We flew out just 5 days after our last youth group...our annual lip sync...where at intermission, Brad was honored and affirmed. Just a week before that, our senior pastor shared with our students about the new youth pastor as well as Brad's transition out of LSM later this summer. That same week was also Brad's last message to our students.

Those last two Wednesday nights were incredibly difficult for me. Even now, I'm not sure how to continue with this. We had been with these students for 7 years, and thinking about not being a part of their lives brings me to tears. Personally, all I've ever been is a youth pastor's wife, and it felt like I was losing a part of myself...like when I decided to leave teaching for a season to be at home with my children.

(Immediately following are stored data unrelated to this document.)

Calculated properties

When Be₃SiPS₂Cl₃ [Pna2₁] is calculated with r2SCAN+rVV10, the formation energy is -1.19 eV/atom.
First-principles data

Task: estimate the AM05 result for K2ZnSnSe4 [I-42m] (remark: doubtful).
Answer: electron band mass 0.51 mₑ

Q: What does EV93 give for GaAl2P3 [Cc] (remark: doubtful)?
A: The electron band mass is 0.39 mₑ.

Q: What does r²SCAN give for SrHfO3 [Cmcm]?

It was an extremely difficult time.

But while I was up on that mountain...listening to the Roaring Creek outside our chalet window...God put it together for me. Just minutes before Brad shared for the final time with our students, he told me how he felt God had put him at Lakewood for this exact season. He was ordained by God with a specific purpose. His personality was very flexible...which enabled him to work with two very different youth pastors. He wasn't intimidated by being the #2 guy. He enjoyed working with another youth pastor, yet didn't desire to take over. He had provided stability and had served two interim positions.

He was placed at Lakewood for this specific purpose. And now it was time to let go.

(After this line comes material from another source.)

Simulation summary

With HSE, we obtain for CuGeP2 in I-42d (+1% biaxial strain in the (001) plane) (remark: without LO-TO splitting) a highest zone-center phonon frequency of 368 cm⁻¹.

Calculations on lithium iodide in P-3m1, trigonal with r²SCAN+D3(BJ) (remark: without LO-TO splitting) yield a highest zone-center phonon frequency of 297 cm⁻¹. In the lab, LiI (Fm-3m) shows a highest zone-centre phonon of 144 cm⁻¹ (film, far-infrared transmission).

Calculations on MgAuGaSe3 in Cm with PET-MAD-S 1.6 (machine-learned potential) (remark: without LO-TO splitting) yield a highest zone-center phonon frequency of 294 cm⁻¹.

Calculations on ditantalum pentoxide in Cmmm, orthorhombic (+2.4% biaxial strain parallel to (010)) with GGA-PBEsol (remark: without LO-TO splitting) yield a highest zone-center phonon frequency of 842 cm⁻¹.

No matter how hard I have fought this "letting go" over the past 9 months, God truly spoke through Brad and I was fully able to embrace it last week.

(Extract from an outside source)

formula, space group, functional, remark, result
InAg2Mg, "Fm-3m, no. 225", PBEsol + Boltzmann transport, the same calculation in r2SCAN missed its lab check; the lattice has imaginary phonons at 295 K in one or more functionals, "carrier mean free path of the electrons at 295 K, as the ρλ product over the electron-phonon resistivity 18.7 nm; current-weighted average mean free path of electrons at 295 K 21.7 nm"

So, where does that leave us? Brad will continue to oversee LSM through July 31 and then pass the baton on to another youth pastor. August 1 he will slide over into a temporary adult ministries position until December 31. But all the while we will continue to pursue other ministry job possibilities as well as other avenues as the Lord directs.

If we truly say in our hearts (and I believe we do) that we want to serve the Lord wherever He calls us, then our feet have to match our hearts. So we will continue to take it one day at a time, enjoying every moment with our dear friends, going to play dates, de-cluttering our home and finishing small work projects, ministering to those around us, and anxiously awaiting our "marching orders."

My new theme is "Resting in the waiting room."

So, we wait, knowing that the longing we have to be settled in the next season of our life will not be fulfilled in this world...

but in the next.

And that's okay.

3 comments:

Amber said...

it's more than okay, it's perfect. I'm very thankful for all that He is teaching you, leading you through, and HE WILL speak when it's time for you to move. you are in the best place you possibly could be, waiting for your next instructions. i'm here to pray you through that!!! love you sweet friend. And really selfishly hoping He keeps you here, because lets face it, i like you here. ;) haha

Paula said...

I LOVE seeing how God is working in your life! I hate that it is a struggle sometimes, but "the testing of our faith produces perseverance", right?
You are in my prayers and I can't wait to see the plan that God has for your family!

Betty Aust said...

What a year this has been for you both! Your thoughts are beautifully expressed as usual. I have felt alot of what you both feel for the last 11 yrs. As I continue to pray for you, I also pray for the Lord's peace & direction! But I know the Lord cares & is with all of us. I just wish I could see it & feel it more often. Love you all!